83.  We do, however, believe that greater transparency and scrutiny of appointments which are paid from the public purse but are exempt from the requirement for recruitment on merit is justified and appropriate. We recommend that ministers should therefore notify the relevant departmental select committee whom they have appointed as a new special adviser, as soon as they have decided on the appointment or, in a new Parliament, as soon as the relevant select committee is established.
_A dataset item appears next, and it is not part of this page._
learned potential PET-MAD, with D3's dispersion, relaxed 48 placings of 3 pairs of endings, and has a work of separation of 1.27 J/m² for this one", "ZrO₂ ends, before relaxing and in one cell of its face, in O, Zr at 0.7 Å, O at 1.5 Å, O at 2.9 Å", "YSi₂ ends, before relaxing and in one cell of its face, in Si, Y at 0.6 Å, Y at 1.6 Å, Si at 2.2 Å"], "other_endings": ["in the same DFT with YSi₂ ending in Y, Si at 0.6 Å, Si at 1.3 Å, Si at 1.6 Å, which ranks 0.07 J/m² behind: electron barrier 0.51 eV, hole barrier 4.49 eV, dipole −0.60 eV and work of separation 0.90 J/m², with a bare work function of 2.80 eV for YSi₂ and Y–O nearest across (its joined cell's furthest atom, of Zr, moved 0.72 Å)", "in the same DFT with YSi₂ ending in Si, Si at 0.3 Å, Si at 1.0 Å, Y at 1.6 Å, which ranks 0.27 J/m² behind: electron barrier 0.56 eV, hole barrier 4.44 eV, dipole +1.33 eV and work of separation 0.72 J/m², with a bare work function of 4.77 eV for YSi₂ and Si–O nearest across (its joined cell's furthest atom, of O, moved 0.71 Å)"], "bonding": "shortest distance across 1.76 Å (Si–O, the film's atom first); contacts within 1.17 times their covalent radii and 0.7 Å of both atoms' shortest: Si–O 1.1 per nm² at 1.76 Å, Y–O 4.5 per nm² at 2.17–2.86 Å, Si–Zr 2.2 per nm² at 3.01–3.03 Å", "structure": {"cell_A": [[-1.796, 9.334, 0.0], [-8.982, -3.111, 0.0], [0.0, 0.0, 50.4]], "symbols": "O Zr O O Zr O O Zr O O Zr O O Zr O O Zr O O Zr O O Zr O O Zr O O Zr O O Zr O O Zr O O Zr O O Zr O O Zr O O Zr O O Zr O O Zr O O Zr O O Zr O O Zr O O Zr O O Zr O O Zr O O Zr O O Zr O O Zr O O Zr O O Zr O O Zr O O Zr O O Zr O O Zr O O Zr O O Zr O O Zr O O Zr O O Zr O O Zr O O Zr O O Zr O O Zr O O Zr O O Zr O O Zr O O Zr O O Zr O O Zr O O Zr O O Zr O O Zr O O Zr O O Zr O O Zr O O Zr O O Zr O Si Si Si Y Y Si Si Si Si Y Y Si Si Si Si Y Y Si Si Si Si Y Y Si Si Si Si Y Y Si Si Si Si Y Y Si Si Si Si Y Y Si Si Si Si Y Y Si Si Si Si Y Y Si Si Si Si Y Y Si Si Si Si Y Y Si Si Si Si Y Y Si", "substrate_atoms": 168, "positions_from_the_learned_potential_A": [[-7.18, 2.07, 7.4], [-7.19, -0.01, 8.19], [-5.39, 1.04, 8.93], [-7.18, -0.0, 10.34], [-5.39, 1.03, 11.08], [-7.18, 2.07, 11.81], [-5.39, 1.04, 13.28], [-7.19, 2.07, 14.02], [-7.19, 0.0, 14.75], [-7.19, 2.07, 16.22], [-7.19, 0.0, 16.95], [-5.39, 1.04, 17.68], [-7.19, 0.0, 19.15], [-5.39, 1.04, 19.88], [-7.19, 2.07, 20.62], [-5.41, 1.04, 22.06], [-7.15, 2.08, 22.79], [-7.13, 0.07, 23.61], [-7.22, 2.3, 25.01], [-7.23, 0.06, 25.68], [-5.52, 0.96, 26.35], [-8.98, 5.19, 7.4], [-8.98, 3.1, 8.19], [-7.18, 4.15, 8.93], [-8.98, 3.11, 10.34], [-7.19, 4.15, 11.08], [-8.98, 5.18, 11.81], [-7.19, 4.15, 13.28], [-8.98, 5.19, 14.02], [-8.98, 3.11, 14.75], [-8.98, 5.19, 16.22], [-8.98, 3.11, 16.95], [-7.19, 4.15, 17.68], [-8.98, 3.11, 19.15], [-7.19, 4.15, 19.88], [-8.98, 5.19, 20.62], [-7.14, 4.11, 22.14], [-8.99, 5.18, 22.75], [-9.07, 3.2, 23.58], [-8.87, 5.16, 25.39], [-9.1, 3.02, 25.7], [-7.03, 5.47, 27.58], [-3.59, 2.07, 7.4], [-3.59, -0.01, 8.19], [-1.79, 1.04, 8.93], [-3.59, -0.0, 10.34], [-1.8, 1.03, 11.08], [-3.59, 2.07, 11.81], [-1.8, 1.04, 13.28], [-3.59, 2.07, 14.02], [-3.59, 0.0, 14.75], [-3.59, 2.07, 16.22], [-3.59, 0.0, 16.95], [-1.8, 1.04, 17.68], [-3.59, 0.0, 19.15], [-1.8, 1.04, 19.88], [-3.59, 2.07, 20.62], [-1.74, 0.99, 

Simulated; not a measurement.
{"fragment": "Ru(cyclo[CCHCHCHCH])", "formula": "RuC5H4", "covered_by": "CN*, 4 in the cell, or 3.9 a nm²", "face": "Ru(0001)", "about": "Part of a network of reactions for the thermal atomic layer deposition of Ru on itself. The slab was cut from the crystal at rev-vdW-DF2's lattice (a = 2.711, c = 4.276 Å), and is 6.4 Å thick, with its lowest 50% of atoms held. In rev-vdW-DF2's tests of this slab with Cl, CO and an adatom, a finer k-mesh than the energies' moved an energy of adsorption by up to 0.01 eV (0.5%), a wider cell (where the site was the same) by 0.01 eV (0.6%), and more held layers by 0.07 eV (3.3%), where the percentages are of those energies' mean size.", "method": "Plane-wave PAW DFT in our DFT code. rev-vdW-DF2 made the structures and vibrations, from starts that learned potentials proposed, and r²SCAN+rVV10, optB88-vdW and RPBE are single points on those structures. optB88-vdW is close kin to rev-vdW-DF2, so their agreement shows little. RPBE has no dispersion, so it binds large fragments too weakly, to the slab and to each other. A star marks what is adsorbed. Energies are electronic, with no zero-point energy unless they say so. PET-MAD ran with D3 dispersion. The slab is Ru64, with its lowest 32 atoms held, in a cell of 1.02 nm² by 25 Å, with a dipole correction. Its k-mesh is 2×2 shifted for structures and 3×3 shifted for energies, which are extrapolated from a Gaussian smearing of 0.2 eV. Each energy had a search for lower electronic states. rev-vdW-DF2's also tested for a magnet, and the other methods have spin only where it found one. In a bond or a structure the slab's atoms are marked (s) and the layer's (l), and z is from the slab's highest atom under the layer alone. Atoms count as bonded within 1.22 times the sum of their covalent radii plus 0.1 Å, and hollows of different stacking aren't told apart. The layer's copies are spectators, and whatever the equation names is added to them. Every structure has that same count, which stay whole on the slab but are arranged anew, and its energy is taken against the layer alone, as its own search arranged it, which needn't be the lowest way. What is added can squeeze the spectators into the rest of a small cell, which can cost more than on a wide face at this coverage. Only a metal atom that is added, bare or in a complex, may bond to spectators, and not if one of its ligands is their like. Any other bond to one counts as another species, and so as another step. Whether such a layer would form, or last at a process's temperature, isn't tested here.", "the_layer_alone_in_rev-vdW-DF2": {"copies_by_their_bonds": {"C to 3 Ru; N to 2 Ru": 4}}, "known_errors": ["Against 9 binding energies of H, O and small molecules on Ru, Rh and Ir, derived from measurements, the mean absolute error was 0.33 eV (29% of the mean size) in rev-vdW-DF2, 0.49 (43%) in r²SCAN+rVV10, 0.33 (29%) in optB88-vdW and 0.29 (25%) in RPBE. In rev-vdW-DF2, all of them were too strong. RPBE's error is mostly that of NH₃ and two alkanes, which it binds too weakly or not at all. In rev-vdW-DF2, 7 differences between them of over 0.2 eV (0.61 on average) were 25% off, and 100% had the right sign. So rev-vdW-DF2 missed our pass mark (0.2 eV and 25%, with differences under 50% off and 85% right in sign). Trends between faces are barely tested. No measured case had a halogen, a precursor or a large ligand, or was on Mo or a compound.", "In all 26 whole reactions that were checked against tabulated enthalpies (of metal halides, carbonyls and RuO₄), all four methods put the way from the gaseous precursor to the film too far uphill, by a mean 1.6 to 1.9 eV a molecule (47% to 57% of the mean size). Their spread doesn't show this error, and how it's shared among the steps is unknown.", "That check is of clean faces. Among spectators only two values were checked, water's binding among O on Ru and CO's barrier to burning among O on Rh (with 0.44 of a layer, against the measured 0.5), and the mean absolute error was 0.18 eV (20% of the mean size) in rev-vdW-DF2, 0.33 (37%) in r²SCAN+rVV10, 0.18 (21%) in optB88-vdW and 0.27 (30%) in RPBE. These are too few for a pass.", "A lower arrangement may exist. For 28 of 280 early fragments on covered faces, a saddle's descent lay over 0.07 eV below the search's state: for two large precursors by about 1 eV, or a third of their binding, and otherwise by up to 0.4 eV.", "Of 161 random states and tops on covered faces, a search twice as long from another seed found one lower by over 0.1 eV for 29 (18%), by 1.12 eV at most, and only a higher one for 25. It found one for 1 of the 2 that had none.", "In 14 random cases with no spin in the narrower cells, VASP's r²SCAN+rVV10 gave the saddles' heights over their two ends within 0.008 eV of this program's on average (1.0% of their mean size), and 0.04 eV at worst."], "search": "The learned potential PET-MAD relaxed 56 starts, and then 32 changes to the lowest. Some were set aside, as it bonded to a spectator (1 start). Another learned potential relaxed the lowest again. DFT relaxed 5 of the proposed structures.", "reaction": "Ru(solid) + 5 CH4(g) → Ru(cyclo[CCHCHCHCH])* + 8 H2(g)", "its_energy_eV": {"covered": {"rev-vdW-DF2": 5.24, "r²SCAN+rVV10": 5.84, "optB88-vdW": 5.21, "RPBE": 6.92, "range": "1.71 eV, 29% of their mean size (0.63 eV without RPBE)", "signs": "agree"}, "clean": {"rev-vdW-DF2": 5.39, "r²SCAN+rVV10": 5.91, "optB88-vdW": 5.46, "RPBE": 7.2}}, "rise_from_the_clean_face_eV": {"rev-vdW-DF2": -0.15, "r²SCAN+rVV10": -0.07, "optB88-vdW": -0.25, "RPBE": -0.28, "range": "0.21 eV, 112% of their mean size (0.18 eV without RPBE)", "signs": "agree"}, "in_rev-vdW-DF2": {"bonded": "Ru to 3 Ru; C to 1 Ru; Ru to a spectator's N (×2)", "bonded_on_the_clean_face": "Ru to 3 Ru; C to 1 Ru (×5)", "bonds_to_the_slab_Å": {"Ru1–Ru(s)": [2.64, 2.78, 3.0], "C2–Ru(s)": [2.1]}, "own_bonds_Å": {"Ru1–C2": 2.3, "Ru1–C3": 2.19, "C2–C3": 1.45, "Ru1–C5": 2.18, "C3–C5": 1.44, "Ru1–C7": 2.18, "C5–C7": 1.43, "Ru1–C9": 2.25, "C2–C9": 1.46, "C7–C9": 1.43}, "bader_charge_e": 0.41, "bader_charges_e": {"Ru1": 0.75, "C2": -0.24, "C3": -0.11, "C5": -0.09, "C7": -0.09, "C9": -0.13}, "work_function_eV": {"the_layer_alone": 6.03, "with_it": 4.82}, "wavenumbers_cm-1": "99 141 148 168 171 222 348 364 374 549 570 781 802 805 817 864 881 996 1011 1044 1090 1141 1261 1308 1352 1385 3088 3133 3150 3158", "to_the_nearest_spectators_Å": ["Ru1–N(l) 2.05", "Ru1–N(l) 2.12", "H10–C(l) 2.26"], "structure_Å": "Ru1 0.00 0.00 2.26; C2 0.49 -2.23 1.97; C3 -0.66 -2.01 2.84; H4 -1.67 -2.37 2.64; C5 -0.27 -1.28 4.01; H6 -0.93 -1.00 4.83; C7 1.11 -0.97 3.88; H8 1.72 -0.39 4.58; C9 1.59 -1.55 2.66; H10 2.63 -1.56 2.37; Ru(s) -0.88 -0.81 -0.09; Ru(s) 1.78 -0.74 -0.04; Ru(s) 0.45 1.54 -0.01; Ru(s) 0.48 -3.08 0.05; N(l) 0.66 1.94 2.18; N(l) -1.97 0.80 2.23; C(l) 4.60 -2.12 1.41"}, "notes": ["Ru(cyclo[CCHCHCHCH])* is bound differently on the clean face (Ru to 3 Ru; C to 1 Ru (×5)), so the two faces' values are of unlike states."], "run_times": ["a search for a fragment's layers with the learned potential PET-MAD (92 atoms): 2,597 s on 16 vCPUs (AMD EPYC).", "anneals by molecular dynamics, and relaxations with a learned potential, and not DFT (72 atoms): 76 s on one shared H100.", "relaxations with a learned potential, and not DFT, 2 runs (72 to 82 atoms): 1 to 2 s each on one shared H100.", "rev-vdW-DF2 relaxation of a slab in our DFT code, 9 runs (72 to 82 atoms): 41 to 682 s each on 16 vCPUs (AMD EPYC, Intel Xeon).", "rev-vdW-DF2 single point on a slab in our DFT code, with a search for lower electronic states, 4 runs (72 to 82 atoms): 31 to 484 s each on 16 vCPUs (AMD EPYC, Intel Xeon).", "a search for a fragment's poses with the learned potential PET-MAD (74 atoms): 343 s on 16 vCPUs (AMD EPYC).", "a search for a fragment's poses among spectators with the learned potential PET-MAD (82 atoms): 347 s on 16 vCPUs (AMD EPYC).", "r²SCAN+rVV10 single point on a slab in our DFT code, with a search for lower electronic states, 2 runs (72 to 82 atoms): 230 to 513 s each on 16 vCPUs (Intel Xeon).", "optB88-vdW single point on a slab in our DFT code, with a search for lower electronic states, 2 runs (72 to 82 atoms): 112 to 176 s each on 16 vCPUs (Intel Xeon).", "RPBE single point on a slab in our DFT code, with a search for lower electronic states, 2 runs (72 to 82 atoms): 70 to 230 s each on 16 vCPUs (AMD EPYC, Intel Xeon).", "rev-vdW-DF2 force constants of an adsorbate by finite differences in our DFT code, 2 runs (82 atoms): 475 to 648 s each on 16 vCPUs (AMD EPYC, Intel Xeon)."]}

They should include in the notification to the committee a proposed "job description", setting out the policy areas and types of tasks the special adviser will be expected to carry out, and the special adviser's relevant qualifications for appointment, including why they believe him or her to be of suitable "standing and experience". This would enable select committees better to hold ministers to account for the quality and conduct of their special advisers, and would deter ministers from promoting less suitable candidates.

84.  Special advisers can of course be called to give oral evidence to select committees, but in the case of their appointment this should not be necessary other than in the most exceptional cases, such as where there are evident and legitimate concerns about his or her character or record. The political views or previous statements of a special adviser are not a legitimate concern of a select committee.

The role of ministers

85.  The Code of Conduct for Special Advisers refers throughout to special advisers in relation to "their Minister". The Ministerial Code also makes clear that ministers are responsible for the "management and conduct" of "their" special advisers, and are accountable to the Prime Minister and Parliament for their special advisers' actions.[85] This reflects special advisers' status as personal appointees of the Minister, and also as civil servants (who constitutionally have no separate existence from the Minister under whose authority they act).

86.  Michael Jacobs explained that:

If civil servants, let alone people outside Government, find that you are not actually representing the Minister's views, you are in real trouble, so you always have to be absolutely sure that what you are doing is what the Minister wants you to do.[86]

87.  This position was endorsed by Professors Richards and Smith, and Mr Diamond, of the University of Sheffield, who described the relationship between ministers and special advisers as "symbiotic", noting that "it is a fundamental element of the relationship that [special advisers] only operate on the Minister's authority, allowing ministers to be fully responsible for their action. Beyond this, they should have no independent constitutional existence".[87]

88.  The Institute for Government agreed, noting that "ministers do not need to micro-manage special advisers but they should be held responsible and accountable for any unacceptable behaviours and actions by them".[88]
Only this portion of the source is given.